Central banks cannot solve the debt crisis with quantitative easing, as there are "structural headwinds" that can thwart their plans, according to renowned investment manager Bill Gross.
The Janus Capital portfolio manager said in its latest monthly investment outlook that the central banks in the US, Europe and Japan are trying to solve the debt crisis by creating more debt. This would lead to a "point of low return" for investors, according to Gross.
"It is difficult to envision a return to normalcy within my lifetime (shorter than it is for most of you)," he writes.
"I suspect future generations will be asking current policymakers the same thing that many of us now ask about public smoking, or discrimination against gays, or any other wrong turn in the process of being righted."
In an investment commentary in October, Gross said investors should not expect double-digit returns as growth worldwide is slowing down, creating a "new normal" in the world economy.
"How could they?" Gross asks, questioning the central banks.
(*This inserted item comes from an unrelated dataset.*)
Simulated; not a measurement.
{"material": "Pm-3m TiRe(100) on R-3m LaCuO₂(01-12)", "family": "metals on semiconductors and insulators", "design": {"substrate": "LaCuO2", "film": "TiRe", "fit": 1}, "method": "One abrupt interface between two stoichiometric slabs in vacuum, at 0 K, with the film strained to the substrate. Indices are on the axes of each space group's standard setting. Each crystal was relaxed beforehand in r²SCAN+rVV10 in VASP. The learned potential PET-MAD ranked its faces and endings, and with D3 chose the arrangement, and but for magnetic metals and some other magnets set the film's thinning and inner displacements and each slab's far face, which DFT holds as they are. r²SCAN+rVV10 in our DFT code (PAW, 480 eV, dipole correction) relaxed up to 6 Å on each side of the interface, and the same atoms of each slab alone, for up to three pairs of endings. The values are those of the pair with the highest work of separation less the cost of its two cuts, which is the potential's less what the bare slabs gain in DFT. Band edges are those of the unstrained bulk crystals in HSE06, plus any spin–orbit shift from r²SCAN in VASP, lined up by the atoms' potentials in each slab's middle, and followed to the interface along any field there.", "check_against_measurements": {"summary": "The barriers were compared with published measurements on 249 pairs, whatever face was measured and with a pair's two barriers related by its measured gap, and were 0.45 eV off for electrons and 0.53 for holes (root mean square), with the largest misses on wide gaps. Their differences between two substrates under one metal beat predicting none, though for electrons only narrowly without the gaps of over 5 eV, but those between two metals on one substrate didn't: they were 0.44 eV off against 0.38, though 70% of those measured at 0.2 eV or more had the right sign. The works were compared with those of 62 pairs, mostly from liquid drops on ceramics or glass and then raised by 28% (the median by which the solid metals' calculated surface energies exceed their liquids' measured surface tensions), and were 0.76 J/m² too high on average, most of all on nitrides, SiC and diamond, and their differences were worse than predicting none (1.04 against 0.54 J/m²). The dipole is unchecked. Where two metals' barriers were calculated to differ by 0.65 eV or more, the measured difference was typically a third of that, so a ranking of metals is the calculation's, and may not hold in real contacts. The 25 electron barriers that were calculated at 0.6 eV or less, with 1.5 eV or more for holes, were 0.5 eV too low on average. About a fifth of the library was added after this comparison: most of its magnets, ordered alloys and semimetals, every crystal of over 24 atoms, and those with Pr, Nd or a noble gas. Eleven electron barriers with those metals, seven of them Cr's, were then 0.77 eV off, or 0.43 without Cr on BN, which was 2.2 eV too low. Three more were stopped unfinished.", "properties": {"electron barrier": {"bar": "missed, with an error in a change of substrate of 0.63 eV, against a bar of 0.40 and 1.31 for predicting no change", "least_change_taken_as_resolved": "0.65 eV"}, "hole barrier": {"bar": "missed, with an error in a change of substrate of 0.80 eV, against a bar of 0.40 and 1.71 for predicting no change", "least_change_taken_as_resolved": "0.8 eV"}}, "failed": {"a barrier's change between two metals on one substrate": "an error of 0.44 eV, against a bar of 0.40 and 0.38 for predicting no change", "work of separation": "an error in a change of 1.04 J/m², against a bar of 0.45 and 0.54 for predicting no change"}}, "known_limit": "Against measurements of liquid metals on crystals with a gap, this method's works of separation did worse than predicting no change. They are those of ideal, clean faces, and can be many times the measured ones, above all on diamond, SiC and nitrides. Our DFT code often warns that a k-mesh, which is shifted off Γ, lacks the crystal's symmetry. For 107 bulk crystals with that warning, the HSE06 gaps were within 0.1 eV of VASP's. Its effect on the slabs is untested.", "warnings": ["Nothing tests how far the two crystals would react in time, or whether this interface could be grown. Other faces, endings or oxygen contents can give very different values."], "caution": "Some of these results are doubtful; see the notes after them.", "substrate": {"formula": "LaCuO2", "space_group": "R-3m", "lattice_lengths_A": [3.832, 3.832, 16.906], "face": "(01-12)", "cells_in_the_ending": 1, "outer_planes_before_relaxing": "O, LaCu at 0.7 Å, O at 1.3 Å", "on_the_relaxed_bare_face": "each element's outermost atom lies at a depth of 0.0 Å for O, 0.5 Å for La and 0.6 Å for Cu", "hse06_gap_eV": 3.82, "r2scan_rvv10_gap_without_spin_orbit_coupling_eV": 2.72, "spin_orbit_coupling_included": true, "bare_ionisation_energy_eV": 5.32, "bare_electron_affinity_eV": 1.51}, "film": {"formula": "TiRe", "space_group": "Pm-3m", "lattice_lengths_A": [3.097, 3.097, 3.097], "face": "(100)", "cells_in_the_ending": 1, "outer_planes_before_relaxing": "Re, Ti at 1.5 Å", "on_the_relaxed_bare_face": "each element's outermost atom lies at a depth of 0.0 Å for Re and 1.4 Å for Ti", "note": "The lattice lengths are the unstrained crystal's, and the bare levels the strained film's.", "bare_work_function_eV": 4.65}, "fit": "7 cells of TiRe(100) on 3 of LaCuO₂(01-12), with [012] along [20-2-1], in 69.6 Å² and 128 atoms; the film is strained by +4.5% and −0.9% in the plane and −1.6% along its normal", "values": {"electron_barrier_eV": 1.63, "hole_barrier_eV": 2.19, "work_of_separation_J_per_m2": 2.41, "shortest_distance_across_A": 1.92, "interface_dipole_eV": 1.52}, "standard_errors": {}, "definitions": {"electron_barrier_eV": "The substrate's conduction edge less the Fermi level.", "hole_barrier_eV": "The Fermi level less the substrate's valence edge.", "work_of_separation_J_per_m2": "The energy to part the interface into two relaxed slabs, with the film still strained.", "shortest_distance_across_A": "The shortest distance between an atom of the substrate and one of the film.", "interface_dipole_eV": "How far joining raises the film's levels against the substrate's, from where a common vacuum level puts them."}, "search": ["the learned potential PET-MAD, with D3's dispersion, relaxed 32 placings of 2 pairs of endings, and has a work of separation of 2.53 J/m² for this one", "LaCuO₂ ends, before relaxing and in one cell of its face, in O, LaCu at 0.7 Å, O at 1.3 Å", "TiRe ends, before relaxing and in one cell of its face, in Re, Ti at 1.5 Å"], "other_endings": ["in the same DFT with TiRe ending in Ti, Re at 1.5 Å, which ranks 0.69 J/m² behind: electron barrier 1.13 eV, hole barrier 2.68 eV, dipole +0.71 eV and work of separation 1.97 J/m², with a bare work function of 3.36 eV for TiRe and Ti–O nearest across (its joined cell's furthest atom, of Cu, moved 1.80 Å; less sure, for a rearranged joined cell and the start of a reaction or of mixing)"], "bonding": "shortest distance across 1.92 Å (Re–O, the film's atom first); contacts within 1.17 times their covalent radii and 0.7 Å of both atoms' shortest: Re–O 5.7 per nm² at 1.92–2.10 Å, Re–Cu 11.5 per nm² at 2.56–2.73 Å, Ti–Cu 1.4 per nm² at 2.58 Å, Re–La 1.4 per nm² at 3.28 Å", "structure": {"cell_A": [[3.832, 6.054, 0.0], [-7.664, 6.054, 0.0], [0.0, 0.0, 43.2]], "symbols": "O La Cu O O La Cu O O La Cu O O La Cu O O La Cu O O La Cu O O La Cu O O La Cu O O La Cu O O La Cu O O La Cu O O La Cu O O La Cu O O La Cu O O La Cu O O La Cu O O La Cu O O La Cu O Ti Re Ti Re Ti Re Ti Re Ti Re Ti Re Ti Re Ti Re Ti Re Ti Re Ti Re Ti Re Ti Re Ti Re Ti Re Ti Re Ti Re Ti Re Ti Re Ti Re Ti Re Ti Re Ti Re Ti Re Ti Re Ti Re Ti Re Ti Re", "substrate_atoms": 72, "positions_from_the_learned_potential_A": [[-3.83, 10.7, 7.09], [-5.74, 5.85, 7.57], [-3.83, 9.02, 7.66], [0.01, 7.3, 8.17], [-5.74, 5.86, 9.92], [-3.83, 7.24, 10.57], [-1.91, 10.24, 10.59], [-1.92, 8.56, 11.24], [-3.83, 7.12, 13.0], [-1.92, 8.47, 13.66], [-3.83, 11.5, 13.66], [-3.83, 3.77, 14.32], [-1.92, 8.33, 16.09], [-3.83, 9.68, 16.75], [-1.92, 6.66, 16.75], [-5.75, 4.98, 17.4], [-3.86, 9.57, 19.17], [-5.75, 4.77, 19.87], [-3.88, 7.87, 19.69], [-0.04, 6.25, 20.34], [-5.7, 4.86, 22.33], [-3.93, 6.45, 22.73], [-1.7, 9.68, 24.24], [-2.04, 7.7, 23.63], [0.0, 4.65, 7.09], [1.92, 5.85, 7.57], [0.01, 2.96, 7.66], [-3.83, 7.3, 8.17], [1.92, 5.86, 9.92], [0.0, 1.18, 10.57], [1.92, 4.19, 10.59], [-5.75, 8.56, 11.24], [0.0, 1.06, 13.0], [-5.75, 8.47, 13.66], [-0.0, 5.44, 13.66], [-3.83, 9.82, 14.32], [-5.75, 8.33, 16.09], [-0.0, 3.63, 16.75], [-5.75, 6.66, 16.75], [1.92, 4.98, 17.4], [0.01, 3.51, 19.19], [1.91, 4.9, 19.8], [0.04, 1.82, 19.77], [-3.87, 6.2, 20.36], [1.84, 5.11, 22.13], [-7.58, 6.1, 22.83], [1.84, 4.02, 23.63], [-5.95, 7.63, 23.56], [-3.83, 4.65, 7.09], [-1.91, 5.85, 7.57], [0.01, 9.02, 7.66], [0.01, 1.24, 8.17], [-1.91, 5.86, 9.92], [0.0, 7.24, 10.57], [-1.91, 4.19, 10.59], [-1.92, 2.51, 11.24], [0.0, 7.12, 13.0], [-1.92, 2.42, 13.66], [-3.83, 5.44, 13.66], [-0.0, 3.77, 14.32], [-1.92, 2.28, 16.09], [-3.83, 3.63, 16.75], [1.92, 6.66, 16.75], [-1.92, 4.98, 17.4], [-3.81, 3.53, 19.16], [-1.91, 4.82, 19.88], [-0.0, 7.89, 19.67], [0.07, 0.15, 20.44], [-1.9, 5.13, 22.29], [-0.05, 6.55, 22.71], [-1.81, 4.54, 24.15], [1.75, 7.43, 24.14], [-2.34, 4.89, 36.11], [-1.79, 7.05, 34.78], [-2.34, 4.89, 33.15], [-1.79, 7.05, 31.65], [-2.36, 4.89, 30.13], [-1.81, 7.08, 28.57], [-2.18, 4.84, 27.16], [-2.08, 7.0, 25.47], [-3.98, 7.48, 36.11], [-3.44, 9.65, 34.78], [-3.98, 7.49, 33.15], [-3.43, 9.65, 31.65], [-3.98, 7.47, 30.11], [-3.39, 9.67, 28.57], [-3.99, 7.51, 27.07], [-4.01, 9.8, 25.58], [-1.25, 9.21, 36.11], [-4.53, 5.32, 34.78], [-1.24, 9.22, 33.15], [-4.53, 5.32, 31.65], [-1.25, 9.23, 30.09], [-4.54, 5.31, 28.49], [-1.3, 9.19, 26.96], [-3.95, 5.19, 25.63], [2.04, 4.03, 36.11], [2.59, 6.19, 34.78], [2.04, 4.03, 33.15], [2.59, 6.19, 31.65], [2.05, 4.03, 30.19], [2.6, 6.24, 28.61], [2.04, 4.04, 27.39], [2.2, 6.06, 25.51], [-6.72, 5.76, 36.11], [-6.17, 7.92, 34.78], [-6.72, 5.76, 33.15], [-6.17, 7.92, 31.65], [-6.7, 5.75, 30.1], [-6.18, 7.85, 28.59], [-6.73, 5.78, 26.94], [-6.0, 8.25, 25.37], [0.4, 6.62, 36.11], [-2.89, 2.73, 34.78], [0.4, 6.62, 33.15], [-2.88, 2.73, 31.65], [0.39, 6.64, 30.14], [-2.9, 2.72, 28.58], [0.32, 6.67, 27.12], [-2.82, 2.69, 25.54], [-0.7, 2.3, 36.11], [-0.15, 4.46, 34.78], [-0.69, 2.3, 33.15], [-0.15, 4.46, 31.65], [-0.7, 2.28, 30.13], [-0.16, 4.45, 28.65], [-0.68, 2.27, 27.06], [0.29, 4.36, 25.64]], "relaxed_positions_A": [[-3.83, 10.7, 7.09], [-5.74, 5.85, 7.57], [-3.83, 9.02, 7.66], [0.01, 7.3, 8.17], [-5.74, 5.86, 9.92], [-3.83, 7.24, 10.57], [-1.91, 10.24, 10.59], [-1.92, 8.56, 11.24], [-3.83, 7.12, 13.0], [-1.92, 8.47, 13.66], [-3.83, 11.5, 13.66], [-3.83, 3.77, 14.32], [-1.92, 8.33, 16.09], [-3.83, 9.68, 16.75], [-1.92, 6.66, 16.75], [-5.75, 4.98, 17.4], [-3.8, 9.58, 19.18], [-5.74, 4.92, 19.85], [-3.78, 7.91, 19.79], [0.02, 6.24, 20.41], [-5.7, 4.95, 22.2], [-3.91, 6.24, 22.89], [-1.69, 9.03, 24.75], [-1.86, 7.19, 23.98], [0.0, 4.65, 7.09], [1.92, 5.85, 7.57], [0.01, 2.96, 7.66], [-3.83, 7.3, 8.17], [1.92, 5.86, 9.92], [0.0, 1.18, 10.57], [1.92, 4.19, 10.59], [-5.75, 8.56, 11.24], [0.0, 1.06, 13.0], [-5.75, 8.47, 13.66], [0.0, 5.44, 13.66], [-3.83, 9.82, 14.32], [-5.75, 8.33, 16.09], [0.0, 3.63, 16.75], [-5.75, 6.66, 16.75], [1.92, 4.98, 17.4], [-0.02, 3.46, 19.18], [1.91, 4.79, 19.85], [-0.05, 1.8, 19.83], [-3.79, 6.27, 20.49], [1.83, 4.74, 22.22], [-7.6, 5.91, 22.93], [1.67, 3.73, 23.85], [-5.98, 7.47, 23.76], [-3.83, 4.65, 7.09], [-1.91, 5.85, 7.57], [0.01, 9.02, 7.66], [0.01, 1.24, 8.17], [-1.91, 5.86, 9.92], [0.0, 7.24, 10.57], [-1.91, 4.19, 10.59], [-1.92, 2.51, 11.24], [0.0, 7.12, 13.0], [-1.92, 2.42, 13.66], [-3.83, 5.44, 13.66], [0.0, 3.77, 14.32], [-1.92, 2.28, 16.09], [-3.83, 3.63, 16.75], [1.92, 6.66, 16.75], [-1.92, 4.98, 17.4], [-3.85, 3.53, 19.19], [-1.92, 4.83, 19.88], [-0.0, 7.89, 19.75], [-0.07, 0.16, 20.55], [-1.88, 4.91, 22.25], [0.04, 6.25, 22.79], [-1.91, 4.06, 23.98], [1.82, 7.07, 24.27], [-2.3, 4.54, 36.37], [-1.76, 6.71, 35.04], [-2.3, 4.55, 33.4], [-1.75, 6.71, 31.91], [-2.31, 4.55, 30.41], [-1.79, 6.73, 28.81], [-2.21, 4.42, 27.56], [-1.8, 6.29, 25.71], [-3.94, 7.14, 36.37], [-3.4, 9.3, 35.04], [-3.94, 7.14, 33.4], [-3.39, 9.3, 31.91], [-3.95, 7.13, 30.33], [-3.4, 9.31, 28.78], [-3.96, 7.11, 27.25], [-4.06, 9.53, 25.76], [-1.21, 8.87, 36.37], [-4.49, 4.98, 35.04], [-1.2, 8.87, 33.4], [-4.49, 4.98, 31.91], [-1.22, 8.88, 30.35], [-4.51, 4.95, 28.76], [-1.22, 8.85, 27.28], [-3.78, 4.66, 25.77], [2.08, 3.68, 36.37], [2.62, 5.84, 35.04], [2.08, 3.68, 33.4], [2.63, 5.84, 31.91], [2.09, 3.68, 30.41], [2.64, 5.88, 28.82], [2.01, 3.7, 27.57], [2.14, 5.68, 25.7], [-6.68, 5.41, 36.37], [-6.13, 7.57, 35.04], [-6.68, 5.41, 33.4], [-6.13, 7.57, 31.91], [-6.68, 5.4, 30.33], [-6.13, 7.52, 28.77], [-6.71, 5.42, 27.18], [-5.97, 7.95, 25.62], [0.44, 6.27, 36.37], [-2.85, 2.38, 35.04], [0.44, 6.28, 33.4], [-2.85, 2.38, 31.91], [0.43, 6.3, 30.4], [-2.85, 2.35, 28.87], [0.38, 6.33, 27.46], [-2.72, 2.37, 25.72], [-0.66, 1.95, 36.37], [-0.11, 4.11, 35.04], [-0.66, 1.95, 33.4], [-0.11, 4.11, 31.91], [-0.64, 1.92, 30.37], [-0.1, 4.1, 28.93], [-0.61, 1.96, 27.28], [0.04, 4.35, 25.85]], "largest_force_eV_per_A": 0.074}, "notes_on_the_results": {"warnings": ["The joined cell has rearranged, moving an atom of Cu in LaCuO₂ by 1.8 Å, and another search could end elsewhere.", "The crystals have begun to react or mix, and the values include that. These atoms have lost at least half of their shortest bonds to their own crystal, and are bonded to the other: 1 Cu of LaCuO₂ (from O to Ti), 1 Cu of LaCuO₂ (from O to Re) and 1 O of LaCuO₂ (from Cu to Re)."]}, "run_times": ["structure search with the learned potential PET-MAD and D3 (128 atoms): 289 s on 16 vCPUs (AMD EPYC).", "r²SCAN+rVV10 potentials and edges of a bulk crystal in our DFT code (4 atoms): 9 s on 16 vCPUs (Intel Xeon).", "HSE06 band edges of a bulk crystal in our DFT code (4 atoms): 7 s on 16 vCPUs (AMD EPYC).", "r²SCAN+rVV10 relaxation of a slab in our DFT code, 6 runs (56 to 128 atoms): 42 to 1,859 s each on 16 vCPUs (Intel Xeon).", "r²SCAN+rVV10 single point of a slab in our DFT code, 2 runs (128 atoms): 256 to 288 s each on 60 vCPUs (AMD EPYC).", "r²SCAN+rVV10 single point of a slab in our DFT code, 3 runs (56 to 72 atoms): 71 to 294 s each on 16 vCPUs (AMD EPYC, Intel Xeon)."]}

"How could policymakers have allowed so much debt to be created in the first place, and then failed to regulate their own system accordingly? How could they have thought that money printing and debt creation could create wealth instead of just more and more debt? How could fiscal authorities have stood by and attempted to balance budgets as opposed to borrowing cheaply and investing the proceeds in infrastructure and innovation?"
Gross, who earlier resigned from investment manger Pimco to join Janus Capital, recommended that investors should reduce risk and prepare for asset prices to stop increasing.
"Markets are reaching the point of low return and diminishing liquidity," he says.
"Investors may want to begin to take some chips off the table: raise asset quality, reduce duration, and prepare for at least a halt of asset appreciation engineered upon a false central bank premise of artificial yields, QE and the trickling down of faux wealth to the working class."